The sounds of electronic music, on the other hand, are constructed synthetically by computer programs. There are many types of synthesis algorithms, some of which incorporate samples of real world sounds and some of which are entirely artificial, mathematical creations. Devices which are specifically constructed for this purpose are called synthesizers or tone generators, but modern PCs are also powerful enough to create synthesized sounds.
With non-electronic music, the act of performance and the production of sound are directly linked. With electronic music, a controller generates performance events in a language called MIDI (Musical Instrument Digital Interface. These events include information such as "MIDI note number 43 ON with velocity 99 on MIDI channel 1" and "MIDI note number 43 OFF on MIDI channel 1". These events are independent of the physical type of controller which may take the form of conventional instruments such as keyboards, guitars, violins and flutes or completely new kinds of devices that can be "played" to generate MIDI events.
The MIDI events are also decoupled from the process of tone generation. To actually make music, the stream of MIDI events must be routed to a tone generator running a synthesis algorithm. In common usage, the term synthesizer sometimes refers to devices which combine a controller and a tone generator; in such devices the MIDI events are transparently routed inside the device. It is also possible to have a separate controller connected with MIDI cables to computers, MIDI routers, or multiple tone generators. The tradeoffs are very similar to having separate Hi-Fi components vs. having a boombox with all of the functions integrated together. With separate components, you can upgrade and add components selectively. Having everything in one box gives you more convenience and portability with less set up.
A sequencer is a special kind of computer program that can record, manipulate and playback MIDI events. It is a MIDI version of audio recording and editing programs. In fact, many sequencers now combine tracks that contain MIDI events with digitized audio tracks. In a complete studio environment, the sequencer can play out the digital audio while also routing MIDI streams to tone generators which can create their sounds in real time. A mixer (software or hardware) can then combine all of this audio into stereo tracks. A device which wraps a sequencer, a controller and tone generator(s) all in the same box is sometimes called a workstation.
If sound waves have a discernable repeating pattern with a consistent frequency, then we experience a sense of pitch. If the pattern repeats 440 times per second -- also referred to as 440 cycles/second or 440 Hz (Hertz) -- then we experience the pitch as the A above middle C (A440) in Western music scales. The A an octave above A440 has a frequency of 880 Hz; the A an octave below A440 has a frequency of 220 Hz. The range of the human ear is approximately from 20 Hz to 20,000 Hz (20 kHz). Here is a piano keyboard with the frequency ranges of some instruments marked.
The amplitude of the sound waves is what we experience as loudness or volume. The amplitude for many sounds has a characteristic pattern of attack-decay-sustain-release (the ADSR envelope). For example, if you strike a piano key the sound quickly grows (attack), peaks and then starts to fall off (decay), but continues to sustain while the key is still depressed.
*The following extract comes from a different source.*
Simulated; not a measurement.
{"formula": "Fr4AmO5", "space_group": "C2", "property": "effective masses", "method": {"name": "r²SCAN without spin–orbit coupling or phonons, as the bare bands' conductivity masses, averaged over each edge's carriers at 300 K", "program": "The DFT code and BoltzTraP2 26.3.1"}, "notes": ["A carrier's mass is the harmonic mean over directions.", "The distance to the next band is the least at one k-point, among the states within 0.1 eV of the edge.", "The masses are averaged over magnetic domains.", "The moments are held in their order, which a real crystal may have lost at 300 K. Another order, even of nearly the same energy, can halve or double a heavy mass.", "Values are capped at 50 mₑ. A heavier mass is only rough, and the interpolation's noise can make it far too light.", "In reality an actinide's 5f bands are much changed by spin–orbit coupling and by correlation, which are left out, so the figures for any edge that is made of them are only a rough guide.", "The remaining notes are on the crystal's structure and ground state.", "Nearly all the compounds of Am and Fr from which the hull is built are copies of like elements' compounds, so a missing competing phase is likelier than usual.", "A partly filled 5f shell has several states in r²SCAN, and a calculation can end in one that is up to 0.1 eV per atom above the lowest, with another gap and another ranking of the magnetic orders. An order of the 5f electrons can distort a crystal far more here than it really does: in our tests it strained a cubic one by 3.5%. In our tests against measurement, r²SCAN bound trivalent americium too weakly, by about 0.8 eV for each Am atom, and tetravalent by 0.4. So it can make americium divalent where it really isn't.", "The ground state's moments on americium are the spins alone, without the orbital moments that spin–orbit coupling brings. In trivalent americium, the usual kind, the orbital moment cancels the spin, so americium may really have no moment.", "r²SCAN puts the filled 5f levels of americium too high and the empty ones too low, so the real gap may be much wider than r²SCAN's, as it was by 1.5 to 2 eV in our tests of three dioxides.", "r²SCAN can choose the wrong magnetic order, or give one to a crystal that really has none."], "caution": "Some of these results are doubtful; see the notes after them.", "values": {"electron_mass_mₑ": 23, "electron_masses_by_direction_mₑ": {"at 20° from [101]": 10, "at 6° from [10−1]": 44, "along b": "over 50"}, "electron_density_of_states_mass_mₑ": 11, "effective_density_of_conduction_states_at_300_K_per_cm3": 9.6e+20, "distance_to_the_next_conduction_band_of_its_spin_eV": 0.0, "hole_mass_mₑ": 20, "hole_masses_by_direction_mₑ": {"along a": 8.3, "along b": 36, "normal to the ab plane": "over 50"}, "hole_density_of_states_mass_mₑ": 13, "effective_density_of_valence_states_at_300_K_per_cm3": 1.2e+21, "distance_to_the_next_valence_band_of_its_spin_eV": 0.23}, "structure": {"cell": {"a": 12.85, "b": 6.18, "c": 9.096, "beta": 134.14}, "sites": [["Fr", "4c", 0.0958, 0, 0.7994], ["Fr", "4c", 0.2027, 0.5139, 0.6041], ["Am", "2a", 0, 0.482, 0], ["O", "2a", 0, 0.1458, 0], ["O", "4c", 0.0723, 0.4876, 0.8685], ["O", "4c", 0.2057, 0.5393, 0.2778]], "relaxed_in": "r²SCAN", "starting_structure": "a guess, made by putting other elements into another crystal's structure, with its cell estimated from like compounds, by learned potentials and a fit to DFT's volumes"}, "ground_state": {"method": "r²SCAN", "program": "dft", "energy_above_hull_meV_per_atom": 22, "magnetic_order": "antiferromagnetic", "kind_of_order_is_decided_in_this_method": false}, "notes_on_the_results": {"notes": ["Electrons: 10.5 mₑ at 20° from [101], 44.3 at 6° from [10−1] and 68 along b, with a harmonic mean of 22.6. Their density-of-states mass, with all bands and valleys, is 11.3 mₑ. At the edge's own wavevector, the next band of its spin lies 0.08 eV higher. Among the states within 0.1 eV of the edge, that vertical distance falls to zero.", "Holes: 8.27 mₑ along a, 36.1 along b and 480 normal to the ab plane, with a harmonic mean of 19.9. Their density-of-states mass, with all bands and valleys, is 13.1 mₑ. At the edge's own wavevector, the next band of its spin lies 0.32 eV lower. Among the states within 0.1 eV of the edge, that vertical distance falls to about 0.23 eV.", "The gap of these bands, 0.72 eV, is well under HSE06's, 2.18, so their edges may be other states than the real ones, or have other shapes.", "The magnetic cell is twice as large as the crystal's primitive cell. That folds the bands, so the next band can be the same one, brought from another wavevector.", "The remaining notes are on the crystal's structure and ground state.", "The crystal's relaxation began in space group I4 with 10 atoms in the primitive cell, and didn't keep that symmetry.", "The crystal lies 22 meV per atom above another structure of this formula, one built by analogy with a form of K₄UO₅, in space group P-1.", "The magnetic order is undecided, since the lowest states are too close to rank with confidence."], "on_the_method": {"known_error": "We have no test on magnets or on bands as narrow as its electrons' and holes', whose masses depend strongly on the functional, and whose real carriers often hop as small polarons."}}, "run_times": {"this_property": ["r²SCAN single point with band energies, 4 runs (20 atoms, 84 k-points, spin-polarised): from 4.6 min (bands at 62 k-points) to 34 min (bands at 320 k-points) on 16 vCPUs (Intel Xeon), summing to 66 min.", "BoltzTraP2, band interpolation and Boltzmann transport (20 atoms, 8 bands, 140 irreducible k-points): 2 s on 4 vCPUs (Intel Xeon).", "Together these used 18 vCPU-hours."]}}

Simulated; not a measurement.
{"formula": "Cs2SnAs2Se9", "space_group": "P2_1", "property": "refractive index and optical absorption", "method": {"name": "r²SCAN+rVV10 by independent particles, moved to HSE06's gap, without excitons, local fields, phonons or spin–orbit coupling", "program": "dft", "known_error": "In our tests on 54 crystals with direct gaps over 1.2 eV, it missed the refractive index measured below the gap by 3% on average, while Abbe numbers were about a quarter too high, and absorption near the edge was often only half the measured."}, "notes": ["Local fields, which are strong in a molecule or a molecular ion, would lower the index most along its bonds, and can halve the birefringence.", "The onsets share the error of HSE06's gap. In our tests on 150 semiconductors to which it gave 1 to 4 eV, HSE06 missed the measured gap by 0.3 eV on average, and was up to about 1 eV too narrow in ionic ones."], "caution": "Some of these results are doubtful; see the notes after them.", "values": {"refractive_index_at_long_wavelengths": 2.6, "electronic_permittivity": 6.73, "refractive_index_at_589_nm": 2.97, "refractive_index_at_589_nm_by_polarisation": {"at 50° from c": 2.77, "at 24° from a": 2.92, "along b": 3.21}, "birefringence_at_long_wavelengths": 0.324, "birefringence_at_589_nm": 0.439, "abbe_number": null, "onset_of_direct_absorption_at_1_per_μm_eV": 1.75, "onset_above_band_gap_eV": 0.32, "onset_of_direct_absorption_at_10_per_μm_eV": 2.6, "direct_absorption_at_589_nm_per_μm": 4.7, "efficiency_of_an_ideal_solar_cell_0.5_μm_thick_by_direct_absorption_percent": 22.4}, "structure": {"cell": {"a": 7.137, "b": 17.52, "c": 7.746, "beta": 116.39}, "sites": [["Cs", "2a", 0.0801, 0, 0.0065], ["Cs", "2a", 0.2993, 0.2326, 0.737], ["Sn", "2a", 0.3272, 0.6289, 0.6211], ["As", "2a", 0.1816, 0.4377, 0.5572], ["As", "2a", 0.373, 0.8478, 0.6673], ["Se", "2a", 0.0402, 0.0429, 0.5002], ["Se", "2a", 0.1932, 0.6912, 0.2654], ["Se", "2a", 0.2014, 0.7513, 0.7494], ["Se", "2a", 0.2652, 0.8224, 0.3267], ["Se", "2a", 0.2676, 0.3033, 0.1698], ["Se", "2a", 0.2787, 0.1772, 0.2792], ["Se", "2a", 0.3779, 0.4403, 0.916], ["Se", "2a", 0.4038, 0.5711, 0.974], ["Se", "2a", 0.4373, 0.5005, 0.4902]], "relaxed_in": "r²SCAN+rVV10", "starting_structure": "a measured one from the Crystallography Open Database"}, "ground_state": {"method": "r²SCAN+rVV10", "program": "dft", "energy_above_hull_meV_per_atom": 0, "magnetic_order": "none"}, "notes_on_the_results": {"notes": ["Every transition is moved up by 0.53 eV, which makes the least direct gap 1.56 eV, as in HSE06. The band gap in HSE06 is 1.43 eV, and without phonons nothing is absorbed between the two.", "The transition across r²SCAN+rVV10's least direct gap, at Γ, is weak: its Kane energy 2|p|²/m is 0.07 eV, as a mean over polarisations. The first transition at that point whose mean Kane energy is 1 eV or more lies 1.56 eV higher.", "The polarisations' onsets lie close together: their spread, from where one reaches 1 per μm to where all do, is 0.07 eV.", "Up to 9 eV, the mean ε₂, smoothed by 0.1 eV, has peaks of 7.2 at 3.7 eV, 6.4 at 5.0 eV and 7.1 at 6.1 eV.", "Light of 589 nm lies above the direct gap, so the index there is the real part of a complex one, which we haven't tested and which can change fast with the wavelength. The mean index rises by 0.2288 from 656 to 486 nm, for an Abbe number of 8.6, which doesn't count, since the crystal absorbs at or near those wavelengths.", "Sunlight (AM1.5G) offers 31.8 mA/cm² above the band gap of 1.43 eV, of which a film 500 nm thick on a mirror, with no reflection at its front, absorbs 21.8 by direct transitions. With only the radiative loss of a perfect absorber with that gap, a film's efficiency would be 22.4%.", "The remaining notes are on the crystal's structure and ground state.", "At its size, the gap in r²SCAN+rVV10 is typically 20 to 40% too narrow, by our tests, and can be under half the real one."]}, "run_times": {"this_property": ["HSE06 single point with band energies (28 atoms, 10 k-points, bands at 7 k-points): 3.0 min on 32 vCPUs (Intel Xeon).", "r²SCAN+rVV10 single point with independent-particle optics (28 atoms, 48 k-points, 357 bands, k·p interpolation between the k-points): 2.4 min on 16 vCPUs (Intel Xeon).", "r²SCAN+rVV10 single point with independent-particle optics (28 atoms, 48 k-points, 1 k-point for the optics, 45 empty bands): 84 s on 16 vCPUs (Intel Xeon).", "Together these used 2.6 vCPU-hours."]}}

Finally, the sound rapidly falls off as the key is released.
The type of pattern in each cycle is what we experience as the timbre (TAM-ber) or sound quality of the sound. It is what distinguishes the sound of a flute from the sound of a violin, even when both are playing an A440.
Synthesis algorithms model all of the above qualities of sound when they interpret a MIDI event to produce a sound. The MIDI note number is mapped to a frequency. The velocity scales the overall amplitude of the ADSR envelope. For sustainable sounds, the note OFF event initiates the release portion of the envelope. The actual waveform can be influenced by sampled data from real sounds or can be completely artificial.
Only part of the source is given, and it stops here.